* Perching is an example of a system that requires integrated cybernetic (sensing, control, computation) and physical solutions -- tightly integrated. The reasons are:

• dynamic maneuvers with short time constants. control authority approaches zero as you approach the wall, necessitating open-loop strategies and tuned physical systems to take over in the final stages of landing.
  • The objective of the physical system is to (i) absorb kinetic energy (ii) stabilize the plane (e.g., keep pitch, roll angles in desired range) and prevent bouncing (iii) direct forces toward the feet to faciliate engagement with the surface.
  • The objective of the cybernetic system is to (i) identify suitable surfaces for landing using information from sensors & other planes (ii) choose a landing strategy and corresponding robust control for the initial landing stages (iii) to monitor the progress of the plane while under control and after feeback control becomes ineffective to ensure that the plane is approaching a set of initial conditions such that a successful landing will occur. (iv) If the probability of failure becomes too high the cybernetic system must take the plane into an ``abort'' maneuver such that damage is avoided and the plane and recover and try again (v) record variables related to plane performance, local ambient conditions (wind, surface conditions) for analysis and learning to improve subsequent landings by this and other planes.

Work task: According to the notes on perching, what happens to control authority as you approach the wall?

Information provided:
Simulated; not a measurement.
{"formula": "Th4CSe3", "space_group": "Cmmm", "property": "relaxed structure and formation energy", "method": {"name": "r²SCAN", "program": "our DFT code", "known_error": "On compounds other than oxides and halides in our tests, it missed measured formation enthalpies by 0.06 eV per atom and volumes by 1.6% on average. Its competing phases and elements may have used any of our builds. Put on one zero, their energies agreed within 0.13 meV per atom in nine of ten, but about one magnetic run in fifty ended in another state."}, "notes": ["A learned potential took the relaxation's first steps, and DFT finished it. No distortion of lower symmetry was looked for, except any that an order of spins or orbitals brings, so the crystal may be unstable against one.", "The values with spin–orbit coupling rest on a further run, with no atom moved. All the others leave it out. In our tests on ThN and ThTe, the coupling raised the formation energy by 0.01 eV per atom in our DFT code, but by 0.06 and 0.03 in VASP.", "The hull is built from a list of measured and predicted phases of these elements, in the same method. Most of those were relaxed by a learned potential and then loosely by DFT, which in a few left the potential's cell as it was.", "In our tests the cohesive energies of Th to Cm missed by up to 1 eV per atom.", "The states at the Fermi level are averaged over about 0.1 eV.", "A label such as Th1 counts that element's sites, in the structure's order.", "Our list of phases has no other structure of this formula, so none was compared.", "Thorium has no stable isotope, so this crystal is radioactive."], "structure": {"cell": {"a": 8.495, "b": 11.686, "c": 3.996}, "sites": [["Th", "4g", 0.2892, 0, 0], ["Th", "4j", 0, 0.2729, 0.5], ["C", "2c", 0.5, 0, 0.5], ["Se", "2d", 0, 0, 0.5], ["Se", "4e", 0.25, 0.25, 0]], "relaxed_in": "r²SCAN", "before_relaxation": {"source": "a calculated one from the Alexandria database", "space_group": "Cmmm", "cell": {"a": 8.46, "b": 11.679, "c": 4.008}, "sites": [["Th", "4g", 0.2876, 0, 0], ["Th", "4j", 0, 0.2717, 0.5], ["C", "2c", 0.5, 0, 0.5], ["Se", "2d", 0, 0, 0.5], ["Se", "4e", 0.25, 0.25, 0]]}}, "values": {"formation_energy_eV_per_atom": -1.451, "energy_above_hull_meV_per_atom": 47, "cohesive_energy_eV_per_atom": 6.32, "band_gap_eV": 0.0, "states_at_fermi_level_per_eV_per_atom": 0.66, "unenhanced_sommerfeld_coefficient_mJ_per_K2_per_mol_of_atoms": 1.56, "density_g_per_cm3": 9.86, "volume_Å3_per_atom": 24.79, "magnetic_order": "none", "formation_energy_with_spin_orbit_eV_per_atom": -1.44, "band_gap_with_spin_orbit_eV": 0.0, "states_at_fermi_level_with_spin_orbit_per_eV_per_atom": 0.65, "dimensions_of_bonding": 3, "is_polar": false, "nearest_neighbours_Å": {"Th–C": 2.65, "Th–Se": 2.93}, "neighbours": {"Th1": "2 C at 2.68 Å, 4 Se (2 at 2.94 and 2 at 3.17 Å) and 7 Th (1 at 3.58, 4 at 3.77 and 2 at 4.00 Å) [ThC₂Se₄ octahedron, angles 78 to 96°]", "Th2": "1 C at 2.65 Å, 5 Se (4 at 2.93 and 1 at 3.19 Å) and 6 Th (4 at 3.77 and 2 at 4.00 Å) [ThCSe₅ octahedron, angles 85 to 95°]", "C": "6 Th (2 at 2.65 and 4 at 2.68 Å)", "Se1": "6 Th (4 at 3.17 and 2 at 3.19 Å)", "Se2": "6 Th (4 at 2.93 and 2 at 2.94 Å)"}, "lowest_mixture_of_other_formulas": [{"formula": "Th2CSe", "space_group": "R-3m", "share_of_atoms": 0.5, "formation_energy_eV_per_atom": -1.269, "structure_is_from": "Alexandria"}, {"formula": "ThSe", "space_group": "P4/nmm", "share_of_atoms": 0.5, "formation_energy_eV_per_atom": -1.727, "structure_is_from": "our own calculations"}], "energy_above_that_mixture_meV_per_atom": 47}, "notes_on_the_results": {"notes": ["Through its 2 C and 4 Se, Th1 shares edges with 12 Th, and corners with 6 Th (Th–C/Se–Th 180°). Through its 1 C and 5 Se, Th2 shares edges with 12 Th, and corners with 6 Th (Th–C/Se–Th 180°).", "The formation energy is relative to fcc Th, graphite and trigonal Se.", "The relaxed crystal is itself among the listed phases, one from Alexandria.", "No lower state came from starting with parallel or opposed spins. The first, coarse run had moments, which died in the relaxation."]}, "run_times": {"relaxation_and_ground_state": ["The learned potential PET-MAD, first guess at the structure, which DFT may not use (8 atoms): 12 s on 4 vCPUs (Intel Xeon).", "Our DFT code, r²SCAN single point, 11 runs: from 7 s (8 atoms, 180 k-points, light settings) to 34 s (8 atoms, 150 k-points, spin-polarised, light settings) on 4 vCPUs (Intel Xeon), summing to 3.5 min.", "Our DFT code, r²SCAN single point, 2 runs (spin-polarised, light settings): 5 s (8 atoms, 150 k-points) and 9 s (16 atoms, 90 k-points) on 16 vCPUs (AMD EPYC).", "Our DFT code, r²SCAN relaxation (8 atoms, 225 k-points, spin-polarised, 5 steps): 4 s on one H100 GPU.", "Our DFT code, r²SCAN relaxation, 2 runs (8 atoms): 31 s (225 k-points, spin-polarised, 5 steps) and 80 s (432 k-points, 4 steps) on 4 vCPUs (Intel Xeon).", "Our DFT code, r²SCAN single point with band energies (8 atoms, 240 k-points, bands at 196 k-points): 37 s on 4 vCPUs (Intel Xeon 6975P-C).", "Our DFT code, r²SCAN single point with density of states (8 atoms, 96 k-points, 768-point k-mesh for the density of states): 17 s on 4 vCPUs (Intel Xeon 6975P-C).", "Our DFT code, r²SCAN+SOC single point with density of states (8 atoms, 96 k-points, 768-point k-mesh for the density of states): 86 s on 16 vCPUs (Intel Xeon).", "Together these used 52 vCPU-minutes and 4 s of an H100."]}}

Exercise result: It approaches zero.